Allan Zullo

Allan Zullo

Allan Zullo

By Jim Killam

Allan Zullo lives the writer’s dream. He resides on a North Carolina mountain, travels the world and works about 10 months a year writing books.

Not bad for a shy kid from Rockford who once dreamed of being a sports writer. He chose NIU because of the Northern Star, and quickly caught on with the sports department, working for fellow Rockfordian Gary Watson.

After graduation, Allan spent three years reporting for the Rockford Register Republic, then did free-lance magazine writing. In 1973 he answered a blind ad in Editor & Publisher, and soon was contacted about a writing position in south Florida that paid twice what he’d made in Rockford.

“I didn’t even know what the National Enquirer was. And then I said, Oh, my God …”

Despite the tabloid’s less-than-stellar reputation, Allan saw potential for it to become a cutting-edge, credible newspaper. So he entered the world of UFOs, ghost hunters, Elvis and head-transplant operations.

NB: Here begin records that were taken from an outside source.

Simulation summary

Dion–Jacobson layered perovskite RbCa₂Ta₃O₁₀ was studied in hybrid DFT (HSE06), where its formation enthalpy equals -2.97 eV/atom.
PaPtSn (space group F-43m) was studied in DFT-PBEsol, where its average linear CTE at 300 K from full quasi-harmonic PBEsol calculations equals 7.9 ppm/°C and its magnitude ratio of negative to positive mode contributions to the CTE at 300 K (PBEsol) equals 0.0 %.
Within Boltzmann equation in PET-MAD, on a structure that the potential relaxed and DFT didn't, CuGaGeS₄ (space group I4̄) (temperature: 300) is found to have a relative weight of the Wigner coherence term in κ_lat at 300 K (BTE with an ML interatomic potential) of 1 %, a relative contribution of four-phonon processes to the scattering of heat-carrying modes at 300 K, from the Boltzmann transport equation with a machine-learned potential of 10 % and a κ-weighted median phonon MFP (MLIP, BTE, 300 K) of 98.2 nm.
NaSrCu₂P₂ (space group P6̄m2) was studied in DFT (r2SCAN), where its net magnetization equals 0.00 μB per atom.
Within DFT (r2SCAN), Pd4GaAl5 (space group P-3m1) is found to have a mass per unit volume of 6.56 g/cm3, an energy relative to the most stable decomposition products of 16 meV atom⁻¹, a cohesive energy (E_coh) of 4.48 eV/atom and a DOS at EF of 0.22 per eV per atom.
ζ-V₂O₅ was studied in r2SCAN+rVV10, where its volume equals 12.2 Å3/atom. Experiment gives V2O5 (Pmmn) a volume of 12.80 Å³/atom (292 K, diffraction).
KInI₂Br₂ (space group Cc) was studied in r2SCAN+rVV10, where its formation enthalpy equals -1.15 eV/atom.
LuPaO₄ (space group P4/mmm) was studied in DFT (r2SCAN), where its formation enthalpy equals -3.98 eV/atom.
Within PET-MAD, by classical dynamics at 300 K, LuIrSi (space group Pnma) (temperature: 1200) is found to have a coefficient of linear thermal expansion (CLTE) at 300 K from MD simulations using a universal machine-learning potential of 10.0 ppm/°C.
Within isotropic Eliashberg theory in PBEsol, PaN₂ (space group Fm3̄m) is found to have a Tc (isotropic Migdal–Eliashberg) of 1.0 K.
Within hybrid DFT (HSE06), CaZrF₆ (space group P2₁/m) is found to have a calculated E_gap of 8.38 eV.
Within r2SCAN+rVV10, from the optical spectrum, Hg₇Sb₂ (space group R3̄) is found to have a free-carrier plasma frequency ωp of 1.96 eV.
Within DFT (r2SCAN), Y₄NbTe₅ (space group I4/m) (wavelength: 633, thickness: 10) is found to have a smallest principal plasma frequency ħω_p of 2.82 eV, a middle principal plasma frequency normalised by the highest of 0.60, an optical reflectivity at a wavelength of 633 nm of 47 %, a LSPR quality factor −ε′/ε″ (λ = 633 nm) of 0.45, a L* of 64 and a colour coordinate a* of 13.
CdSbSe₂I (space group R3m) was studied in DFT (r2SCAN), where its net magnetization equals 0.00 μB per atom.
TlLaCd₂Se₄ (space group R3̄m) was studied in r2SCAN+rVV10, where its mass per unit volume equals 6.08 g/cm3 and its cohesive energy (E_coh) equals 3.65 eV/atom.
LaPaO₄ (space group I4₁/amd) was studied in DFT (r2SCAN), where its electronic dielectric constant equals 5.17, its frequency of the lowest Γ-point optical mode equals 73 cm⁻¹, its ω_max(Γ) with LO–TO splitting equals 624 cm⁻¹ and its average frequency ω_avg of the polar lattice vibrations equals 221 cm⁻¹.
SrRh2Be4P2 (space group P4/mmm) (element: Rh) was studied in DFT (r2SCAN), where its average Rh 3d5/2 screening shift equals 0.48 eV.
Within DFT (r2SCAN), NbNi₅Ga₄ (space group P3̄m1) is found to have a volume of 12.5 Å3/atom.
Within DFT (r2SCAN), chalcopyrite AgAlS2 (space group I-42d) is found to have a clamped-ion permittivity ε∞ computed with the r2SCAN functional of 5.33.
NaIn(CO3)2 (space group R-3) was studied in hybrid DFT (HSE06), where its calculated E_gap equals 5.44 eV.
Within r2SCAN+U, Li₂MnO₃ (space group Immm) is found to have a volume of 8.0 Å3/atom. As measured, Li2MnO3 (C2/m) has a volume of 8.32 Å³/atom (diffraction).
AgTi₂(AsO₄)₃ (space group R3̄c) was studied in an independent-particle absorption spectrum (r2SCAN, shifted to HSE06's gap), where its birefringence value (Δn) at λ = 589 nm equals 0.047, its refractive index n (λ = 589 nm) equals 1.94 and its calculated optical absorption edge minus bandgap equals 0.06 eV.
Ba₂Pd₄Sb₂Te (space group P3̄m1) was studied in DFT (r2SCAN), where its spectrally averaged (700–1350 nm) volume-normalised absorption of a small nanosphere in water equals 9.4 μm² per μm³ and its spectrally averaged (400–700 nm) volume-normalised absorption of a small nanosphere in water equals 24.2 μm² per μm³.
YMgCd₂ (space group Fm3̄m) was studied in DFT (r2SCAN), where its r2SCAN square-wire resistivity ρ (w = 8 nm, T = 300 K) equals 22.8 μΩ cm.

“Did we push the envelope?” he asks. “Absolutely. But I never once saw anyone make up a story. … Everything you see today in the mainstream press is a direct result of what the Enquirer did in the ’70s and ’80s. Journalism back then was kind of stuck up. But we were writing what people wanted to read and not forcing anything on them.”

The Enquirer transformation he had expected – “to become USA Today, before USA Today” – never quite happened. So, he took his interest in offbeat news to a new medium: books. In 1985, he struck gold with “The Baseball Hall of Shame,” which would become an 11- book series. Seventeen publishers had rejected the idea before Simon and Schuster said yes. The series sold more than 2 million copies.

“It opened doors for me and I never looked back,” Allan says. “If you believe in something, you don’t let others say no.” Today he’s written more than 70 books, ranging from the Hall of Shame series to a kids’ ghost-stories series to titles like “World’s Dumbest Crooks.” Lately, he’s even done books for Scholastic about Holocaust children.

Much of his confidence, and passion for writing, was born at NIU and at the Northern Star. “Instructors told me, ‘Write to the reader.’ I took that to heart,” he says. “Most of my books are light-hearted, but they are geared to a specific market – whether for golf or fishermen or grandparents or whatever. I write to them, and that’s why they work.”

Allan and his wife, Kathy, have been married 37 years. They have two daughters and two grandchildren.